Ibrahim Mahama On hunger and Farming in the Skies of the Past 1957 – 1966 Photo: James O Jenkins

A towering grain silo filled with plants, the reimagining of a 1914 photograph of pan-Africanist John Chilembwe and a work made from the casts of faces of 850 trans people are among the new proposals for Trafalgar Square’s Fourth Plinth revealed today. Models by Nicole Eisenman, Samson Kambalu, Goshka Macuga, Ibrahim Mahama, Teresa Margolles and Paloma Varga Weisz are on display at the National Gallery from 24th May to 4th July 2021 and available to view online, with the public encouraged to share their views.

The National Gallery opened again to the public last week and members of the public are encouraged to visit to see the models as part of the Mayor of London’s Let’s Do London campaign which encourages Londoners and visitors back into central London as it re-opens safely.

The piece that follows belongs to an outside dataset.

Properties predicted by machine learning for materials that may not exist (not calculations):

yttrium tantalum niobium nitride Y3Ta2NbN4 (I4mm), (110) surface plane; ML-DFT (PBEsol); surface energy σ: 1.68 J/m^2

 “These proposals from our most international line-up of artists to date shows yet again why the Fourth Plinth is the world’s most high-profile public art prize. As we emerge from lockdown, I’m encouraging Londoners and visitors to come back to the city through my Let’s Do London campaign, so do come and see this great exhibition at the National Gallery.”

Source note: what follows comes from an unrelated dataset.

# A fitted model's guesses for possibly hypothetical materials

We ran ML-r²SCAN+rVV10 on the face-centered cubic Pt(111)/orthorhombic FeP₂(001) interface (remark: this method failed a lab check) and found that its work of separation is 3.9 J/m^2. We ran ML-r²SCAN+rVV10 on the tetragonal XeIF₇(112)/orthorhombic YAlO₃(001) interface, lattice match 2 (remark: this method failed a lab check) and found that its work of separation is 1.8 J/m^2. When Pm-3m YB6(111) on Fm-3m ScN(100) is calculated with ML-r²SCAN+rVV10 (remark: this method failed a lab check), the work of separation is 1.3 J/m^2. When P6422 TaSi2(0001) on P63/mmc Ti2GaC(0001) is calculated with ML-r²SCAN+rVV10 (remark: this method failed a lab check), the work of separation is 5.0 J/m^2.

The Mayor of London Sadiq Khan

The new proposals are:

  • The Jewellery Tree by Nicole Eisenman recreates the household object on a monumental scale, with Lord Nelson’s medals, a fife and drum and a plastic coffee lid
  • Antelope by Samson Kambalu restages a 1914 photograph of Baptist preacher and pan-Africanist John Chilembwe and European missionary John Chorley. Chilembwe wears a hat in an act of defiance as this was illegal at the time.
  • GONOGO by Goshka Macuga is a giant rocket encouraging audiences to look beyond our own immediate surroundings and up to outer space
  • On Hunger and Farming in the Skies of the Past 1957-1966 by Ibrahim Mahama recreates a grain silo partially built by Eastern European architects in Ghana in the early 1960s in a towering structure filled with living plants
  • Improntas (Imprint) by Teresa Margolles features casts of the faces of 850 trans people, most of whom are sex workers, arranged round the plinth in the form of a Tzompantli, a skull rack from Mesoamerican civilisations
  • Bumpman for Trafalgar Square by Paloma Varga Weisz is a figure inspired by the German “Wundergestalt” tradition and the spirit of German folklore

The public are invited to have their say about the proposed artworks online. This will help inform the decision of the Fourth Plinth Commissioning Group who will choose two winning sculptures to be announced in late June. The new sculptures will be unveiled on the Fourth Plinth in 2022 and 2024 respectively, following on from the current sculpture THE END by Heather Phillipson, which will remain until September 2022.  

 “The Fourth Plinth is one of the most unique artistic commissions in the world, and we are proud to be collaborating with the Mayor’s culture team to bring its history and new shortlist to a global audience. Exploring past commissions, and this year’s shortlist in a unique way online or in AR, will inspire us to see the real thing very soon.”

Amit Sood, Director of Google Arts & Culture

This year, in a new partnership with Google Arts & Culture, audiences can explore more about the history of the Fourth Plinth, previous commissions and explore the new shortlist through an innovative immersive online experience at Google Arts & Culture: g.co/fourthplinth.  

The Fourth Plinth is one of the most important art commissions in the world. Funded by the Mayor of London with support from Arts Council England and Bloomberg Philanthropies, the programme invites world-class artists to make new works for Trafalgar Square. An established part of London’s public landscape, it brings out the art critic in everyone and will be available on the Bloomberg Connects app later this year, a free app that allows users to access museums, galleries, and cultural spaces around the world anytime, anywhere.